_Exercise goal_: According to the blog post about a paper on detecting spread-spectrum signals, what conventional method do the cited papers show that CSP methods can outperform?

_Reading text_:
· · ·
Elegy for a Dying Field: Comments on “Detection of Direct Sequence Spread Spectrum Signals Based on Deep Learning,” by F. Wei et al

Black-box thinking is degrading our ability to connect effects to causes.

I’m learning, slowly because I’m stubborn and (I know it is hard to believe) optimistic, that there is no bottom. Signal processing and communications theory and practice are being steadily degraded in the world’s best (and worst of course) peer-reviewed journals.

I saw the accepted paper in the post title (The Literature [R177]) and thought this could be better than most of the machine-learning modulation-recognition papers I’ve reviewed. It takes a little more effort to properly understand and generate direct-sequence spread-spectrum (DSSS) signals, and the authors will likely focus on the practical case where the inband SNR is low. Plus there are lots of connections to CSP. But no. Let’s take a look.

The authors start off by providing context for the use of DSSS signals in terms of covert signaling, or ‘concealment,’

Figure 1. A good start–DSSS signals are indeed often used for covert signaling. This is one of the reasons they are often encountered in the wild with low inband SNR.

This is an encouraging start. When reviewing possible methods of detecting such weak DSSS signals, the authors do mention CSP (barely), but then sort of just leaving it hanging there. They admit that the papers they cite show that the CSP methods can outperform conventional methods (energy detection), but then, that’s it. Tip-toe quietly away…

Figure 2. The only mention of cyclostationarity in the paper. After mentioning that the cyclic methods give good performance, the authors ignore it and focus on stationary-signal parameters such as the autocorrelation. Why?
· · ·
_Dataset_:
Relaxed structures: ZrSnO4

In ZrSnO4, every Sn atom was replaced by Si, Ge or Pb. Each began in the structure of ZrSnO4, and the atoms and the lattice relaxed within its symmetry.

ZrSnO4 (I-4m2), relaxed in LDA (Quantum ESPRESSO):
{"group": "I-4m2", "cell": {"a": 3.926, "c": 10.712}, "sites": [["O", "4e", 0, 0, 0.2006], ["O", "4f", 0, 0.5, 0.0544], ["Sn", "2c", 0, 0.5, 0.25], ["Zr", "2a", 0, 0, 0]]}

ZrSnO4 (I-4m2), relaxed in rSCAN (VASP):
{"group": "I-4m2", "cell": {"a": 3.968, "c": 10.724}, "sites": [["O", "4e", 0, 0, 0.2024], ["O", "4f", 0, 0.5, 0.054], ["Sn", "2c", 0, 0.5, 0.25], ["Zr", "2a", 0, 0, 0]]}

ZrSiO4 (I-4m2), relaxed in r2SCAN (our DFT code):
{"group": "I-4m2", "cell": {"a": 3.723, "c": 9.859}, "sites": [["O", "4e", 0, 0, 0.2222], ["O", "4f", 0, 0.5, 0.0743], ["Si", "2c", 0, 0.5, 0.25], ["Zr", "2a", 0, 0, 0]]}

ZrSiO4 (I-4m2), relaxed in rSCAN (VASP):
{"group": "I-4m2", "cell": {"a": 3.718, "c": 9.865}, "sites": [["O", "4e", 0, 0, 0.2221], ["O", "4f", 0, 0.5, 0.0745], ["Si", "2c", 0, 0.5, 0.25], ["Zr", "2a", 0, 0, 0]]}

ZrGeO4 (I-4m2), relaxed in r2SCAN (our DFT code):
{"group": "I-4m2", "cell": {"a": 3.822, "c": 10.186}, "sites": [["Ge", "2c", 0, 0.5, 0.25], ["O", "4e", 0, 0, 0.2143], ["O", "4f", 0, 0.5, 0.066], ["Zr", "2a", 0, 0, 0]]}

ZrGeO4 (I-4m2), relaxed in rSCAN (VASP):
{"group": "I-4m2", "cell": {"a": 3.818, "c": 10.201}, "sites": [["Ge", "2c", 0, 0.5, 0.25], ["O", "4e", 0, 0, 0.2139], ["O", "4f", 0, 0.5, 0.066], ["Zr", "2a", 0, 0, 0]]}

ZrPbO4 (I-4m2), relaxed in PBEsol (our DFT code):
{"group": "I-4m2", "cell": {"a": 4.011, "c": 11.354}, "sites": [["O", "4e", 0, 0, 0.1897], ["O", "4f", 0, 0.5, 0.0494], ["Pb", "2c", 0, 0.5, 0.25], ["Zr", "2a", 0, 0, 0]]}

ZrPbO4 (I-4m2), relaxed in LDA (Quantum ESPRESSO):
{"group": "I-4m2", "cell": {"a": 3.976, "c": 11.291}, "sites": [["O", "4e", 0, 0, 0.1895], ["O", "4f", 0, 0.5, 0.0498], ["Pb", "2c", 0, 0.5, 0.25], ["Zr", "2a", 0, 0, 0]]}

ZrPbO4 (I-4m2), relaxed in rSCAN (VASP):
{"group": "I-4m2", "cell": {"a": 4.026, "c": 11.287}, "sites": [["O", "4e", 0, 0, 0.1915], ["O", "4f", 0, 0.5, 0.049], ["Pb", "2c", 0, 0.5, 0.25], ["Zr", "2a", 0, 0, 0]]}

ZrGeO4 (I-4m2), held on the lattice of ZrSnO4, relaxed in r2SCAN (our DFT code):
{"group": "I-4m2", "cell": {"a": 3.969, "c": 10.718}, "sites": [["Ge", "2c", 0, 0.5, 0.25], ["O", "4e", 0, 0, 0.207], ["O", "4f", 0, 0.5, 0.0681], ["Zr", "2a", 0, 0, 0]]}

ZrGeO4 (I-4m2), held on the lattice of ZrSnO4, relaxed in PBEsol (our DFT code):
{"group": "I-4m2", "cell": {"a": 3.959, "c": 10.774}, "sites": [["Ge", "2c", 0, 0.5, 0.25], ["O", "4e", 0, 0, 0.2049], ["O", "4f", 0, 0.5, 0.0673], ["Zr", "2a", 0, 0, 0]]}

ZrGeO4 (I-4m2), held on the lattice of ZrSnO4, relaxed in rSCAN (VASP):
{"group": "I-4m2", "cell": {"a": 3.968, "c": 10.724}, "sites": [["Ge", "2c", 0, 0.5, 0.25], ["O", "4e", 0, 0, 0.2067], ["O", "4f", 0, 0.5, 0.068], ["Zr", "2a", 0, 0, 0]]}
· · ·
_Written reply_: Energy detection.